Directions for this task:
Copy each entry as written.

Input data:
{"formula": "Br2 I1 N3 Ti3", "sg": "Pmmn, No. 59", "case": "NSP calculation", "xc": "r2SCAN+rVV10", "mean atomic volume [Å3/atom]": 19.2}
{"formula": "iron(III) oxide-hydroxide (FeO(OH))", "sg": "P2_13, No. 198", "experimental value": "FeO(OH) (Pnma): formation enthalpy -560.8 kJ/mol (powder, 298.15 K, acid-solution calorimetry)", "xc": "r2SCAN+U", "enthalpy of formation [eV atom⁻¹]": -1.38}
{"formula": "Cl6 Mo1 Tl1", "sg": "Cm, No. 8", "xc": "HSE06", "calculated bandgap energy [eV]": 1.29}
{"formula": "B1 La1 Rh1", "sg": "P6_3/mmc, No. 194", "xc": "PBE", "net spin moment [μB/atom]": 0.00}
{"formula": "Cs1 F4 U1", "sg": "Pnma, No. 62", "xc": "r2SCAN", "enthalpy of formation [eV atom⁻¹]": -3.66}
{"formula": "Fe3 In1 V2", "sg": "P-3m1, No. 164", "xc": "PBEsol", "enthalpy of formation [eV atom⁻¹]": -0.05}
{"formula": "Cr1 Li1 Na1 O4", "sg": "I2_12_12_1, No. 24", "xc": "r2SCAN", "enthalpy of formation [eV atom⁻¹]": -2.07}
{"formula": "B1 N5 Sr2", "sg": "R-3m, No. 166", "xc": "r2SCAN", "r2SCAN-calculated ε_inf": 3.11}
{"formula": "B4 Co4 La1 Lu1", "sg": "P4/mmm, No. 123", "xc": "r2SCAN", "enthalpy of formation [eV atom⁻¹]": -0.49}
{"formula": "KSbO3", "sg": "I4132", "xc": "r2SCAN", "enthalpy of formation [eV atom⁻¹]": -1.65}
{"formula": "As1 Ru1 Se1", "sg": "P2_13, No. 198", "xc": "r2SCAN", "enthalpy of formation [eV atom⁻¹]": -0.27}
{"formula": "RbLi2YF6", "sg": "Pmn21", "xc": "r2SCAN", "net spin moment [μB/atom]": 0.00}
{"formula": "Co3 Ge2 Mo3 P1", "sg": "P-62m, No. 189", "xc": "PBE", "largest atomic magnetic moment [μB]": 0.52, "Js [T]": 0.22, "absolute DOS spin polarization at EF [%]": 23, "lowest energy among non-FM spin configurations, referenced to FM [meV per magnetic atom]": 5}
{"formula": "SrLuCuS3", "sg": "Cmcm", "xc": "HSE06", "calculated bandgap energy [eV]": 2.23}
{"formula": "3R-silver cobaltite", "xc": "PBE", "bulk elastic modulus [GPa]": 161}
{"formula": "Cr1 Mn2 O6", "sg": "P4_2/mnm, No. 136", "xc": "r2SCAN+U", "shear elastic modulus [GPa]": 125, "modulus of elasticity [GPa]": 321}
{"formula": "Ca1 I1 Mn1 N1", "sg": "P-3m1, No. 164", "xc": "r2SCAN+rVV10", "net spin moment [μB/atom]": 0.00}
{"formula": "Ba2 Si1 Te4", "sg": "P2_1/m, No. 11", "xc": "HSE06", "calculated lowest direct bandgap [eV]": 1.23}
{"formula": "antiperovskite Mg3AsN", "xc": "HSEsol", "enthalpy of formation [eV atom⁻¹]": -0.87}
{"formula": "Co1 Na2 O6 Te1", "sg": "R3, No. 146", "xc": "r2SCAN+U", "density [g/cm3]": 4.63, "signed distance to the hull of all other phases (positive above) [meV per atom]": 10}
{"formula": "BaSrFe2O6", "sg": "R-3m", "xc": "PBE+U", "net spin moment [μB/atom]": 0.50}
{"formula": "Pr4Be3Si3B6", "sg": "Amm2", "xc": "PBE", "bulk elastic modulus [GPa]": 111}
{"formula": "C2H3N2Cl2", "sg": "P-1, No. 2", "xc": "r2SCAN+D4", "mean atomic volume [Å3/atom]": 13.6}
{"formula": "F6 Mn1 Ta1", "sg": "P-1, No. 2", "xc": "r2SCAN+U", "density [g/cm3]": 4.91, "signed distance to the hull of all other phases (positive above) [meV per atom]": 75}
{"formula": "Al2 Ba1 Ge2", "sg": "I4/mmm, No. 139", "xc": "PBE", "enthalpy of formation [eV atom⁻¹]": -0.41}
{"formula": "CsNbI6", "sg": "F-43m", "xc": "r2SCAN+rVV10", "density [g/cm3]": 4.46, "signed distance to the hull of all other phases (positive above) [meV per atom]": 48, "cohesive energy of the solid [eV atom⁻¹]": 2.85}
{"formula": "Cs3Mn2Fe4As6", "sg": "Immm", "xc": "PBE", "enthalpy of formation [eV atom⁻¹]": -0.32}
{"formula": "CaMn2B6", "sg": "Immm", "xc": "PBE", "shear elastic modulus [GPa]": 153, "modulus of elasticity [GPa]": 363}
{"formula": "rubidium hexafluoroplumbate(IV) (Rb2PbF6)", "sg": "P-3m1, No. 164", "xc": "HSE06", "calculated lowest direct bandgap [eV]": 5.67}
{"formula": "Mn6 Na5 O36 Pd12", "sg": "Cm, No. 8", "xc": "r2SCAN+U", "remark": "the magnetic order is undecided", "net spin moment [μB/atom]": 0.12}
{"formula": "cadmium dihydroxide (Cd(OH)2)", "sg": "Cmc2_1, No. 36", "experimental value": "Cd(OH)2 (P-3m1): band gap 4.45 eV (nanostructure, 40 nm, optical absorption)", "xc": "HSE06", "calculated bandgap energy [eV]": 3.18}
{"formula": "O2 Pt1 Rb1 Tl1", "sg": "Imm2, No. 44", "xc": "HSE06", "calculated lowest direct bandgap [eV]": 1.73, "density [g/cm3]": 9.20}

Worked solution:
{"formula": "Br2 I1 N3 Ti3", "sg": "Pmmn, No. 59", "case": "NSP calculation", "xc": "r2SCAN+rVV10", "mean atomic volume [Å3/atom]": 19.2}
{"formula": "iron(III) oxide-hydroxide (FeO(OH))", "sg": "P2_13, No. 198", "experimental value": "FeO(OH) (Pnma): formation enthalpy -560.8 kJ/mol (powder, 298.15 K, acid-solution calorimetry)", "xc": "r2SCAN+U", "enthalpy of formation [eV atom⁻¹]": -1.38}
{"formula": "Cl6 Mo1 Tl1", "sg": "Cm, No. 8", "xc": "HSE06", "calculated bandgap energy [eV]": 1.29}
{"formula": "B1 La1 Rh1", "sg": "P6_3/mmc, No. 194", "xc": "PBE", "net spin moment [μB/atom]": 0.00}
{"formula": "Cs1 F4 U1", "sg": "Pnma, No. 62", "xc": "r2SCAN", "enthalpy of formation [eV atom⁻¹]": -3.66}
{"formula": "Fe3 In1 V2", "sg": "P-3m1, No. 164", "xc": "PBEsol", "enthalpy of formation [eV atom⁻¹]": -0.05}
{"formula": "Cr1 Li1 Na1 O4", "sg": "I2_12_12_1, No. 24", "xc": "r2SCAN", "enthalpy of formation [eV atom⁻¹]": -2.07}
{"formula": "B1 N5 Sr2", "sg": "R-3m, No. 166", "xc": "r2SCAN", "r2SCAN-calculated ε_inf": 3.11}
{"formula": "B4 Co4 La1 Lu1", "sg": "P4/mmm, No. 123", "xc": "r2SCAN", "enthalpy of formation [eV atom⁻¹]": -0.49}
{"formula": "KSbO3", "sg": "I4132", "xc": "r2SCAN", "enthalpy of formation [eV atom⁻¹]": -1.65}
{"formula": "As1 Ru1 Se1", "sg": "P2_13, No. 198", "xc": "r2SCAN", "enthalpy of formation [eV atom⁻¹]": -0.27}
{"formula": "RbLi2YF6", "sg": "Pmn21", "xc": "r2SCAN", "net spin moment [μB/atom]": 0.00}
{"formula": "Co3 Ge2 Mo3 P1", "sg": "P-62m, No. 189", "xc": "PBE", "largest atomic magnetic moment [μB]": 0.52, "Js [T]": 0.22, "absolute DOS spin polarization at EF [%]": 23, "lowest energy among non-FM spin configurations, referenced to FM [meV per magnetic atom]": 5}
{"formula": "SrLuCuS3", "sg": "Cmcm", "xc": "HSE06", "calculated bandgap energy [eV]": 2.23}
{"formula": "3R-silver cobaltite", "xc": "PBE", "bulk elastic modulus [GPa]": 161}
{"formula": "Cr1 Mn2 O6", "sg": "P4_2/mnm, No. 136", "xc": "r2SCAN+U", "shear elastic modulus [GPa]": 125, "modulus of elasticity [GPa]": 321}
{"formula": "Ca1 I1 Mn1 N1", "sg": "P-3m1, No. 164", "xc": "r2SCAN+rVV10", "net spin moment [μB/atom]": 0.00}
{"formula": "Ba2 Si1 Te4", "sg": "P2_1/m, No. 11", "xc": "HSE06", "calculated lowest direct bandgap [eV]": 1.23}
{"formula": "antiperovskite Mg3AsN", "xc": "HSEsol", "enthalpy of formation [eV atom⁻¹]": -0.87}
{"formula": "Co1 Na2 O6 Te1", "sg": "R3, No. 146", "xc": "r2SCAN+U", "density [g/cm3]": 4.63, "signed distance to the hull of all other phases (positive above) [meV per atom]": 10}
{"formula": "BaSrFe2O6", "sg": "R-3m", "xc": "PBE+U", "net spin moment [μB/atom]": 0.50}
{"formula": "Pr4Be3Si3B6", "sg": "Amm2", "xc": "PBE", "bulk elastic modulus [GPa]": 111}
{"formula": "C2H3N2Cl2", "sg": "P-1, No. 2", "xc": "r2SCAN+D4", "mean atomic volume [Å3/atom]": 13.6}
{"formula": "F6 Mn1 Ta1", "sg": "P-1, No. 2", "xc": "r2SCAN+U", "density [g/cm3]": 4.91, "signed distance to the hull of all other phases (positive above) [meV per atom]": 75}
{"formula": "Al2 Ba1 Ge2", "sg": "I4/mmm, No. 139", "xc": "PBE", "enthalpy of formation [eV atom⁻¹]": -0.41}
{"formula": "CsNbI6", "sg": "F-43m", "xc": "r2SCAN+rVV10", "density [g/cm3]": 4.46, "signed distance to the hull of all other phases (positive above) [meV per atom]": 48, "cohesive energy of the solid [eV atom⁻¹]": 2.85}
{"formula": "Cs3Mn2Fe4As6", "sg": "Immm", "xc": "PBE", "enthalpy of formation [eV atom⁻¹]": -0.32}
{"formula": "CaMn2B6", "sg": "Immm", "xc": "PBE", "shear elastic modulus [GPa]": 153, "modulus of elasticity [GPa]": 363}
{"formula": "rubidium hexafluoroplumbate(IV) (Rb2PbF6)", "sg": "P-3m1, No. 164", "xc": "HSE06", "calculated lowest direct bandgap [eV]": 5.67}
{"formula": "Mn6 Na5 O36 Pd12", "sg": "Cm, No. 8", "xc": "r2SCAN+U", "remark": "the magnetic order is undecided", "net spin moment [μB/atom]": 0.12}
{"formula": "cadmium dihydroxide (Cd(OH)2)", "sg": "Cmc2_1, No. 36", "experimental value": "Cd(OH)2 (P-3m1): band gap 4.45 eV (nanostructure, 40 nm, optical absorption)", "xc": "HSE06", "calculated bandgap energy [eV]": 3.18}
{"formula": "O2 Pt1 Rb1 Tl1", "sg": "Imm2, No. 44", "xc": "HSE06", "calculated lowest direct bandgap [eV]": 1.73, "density [g/cm3]": 9.20}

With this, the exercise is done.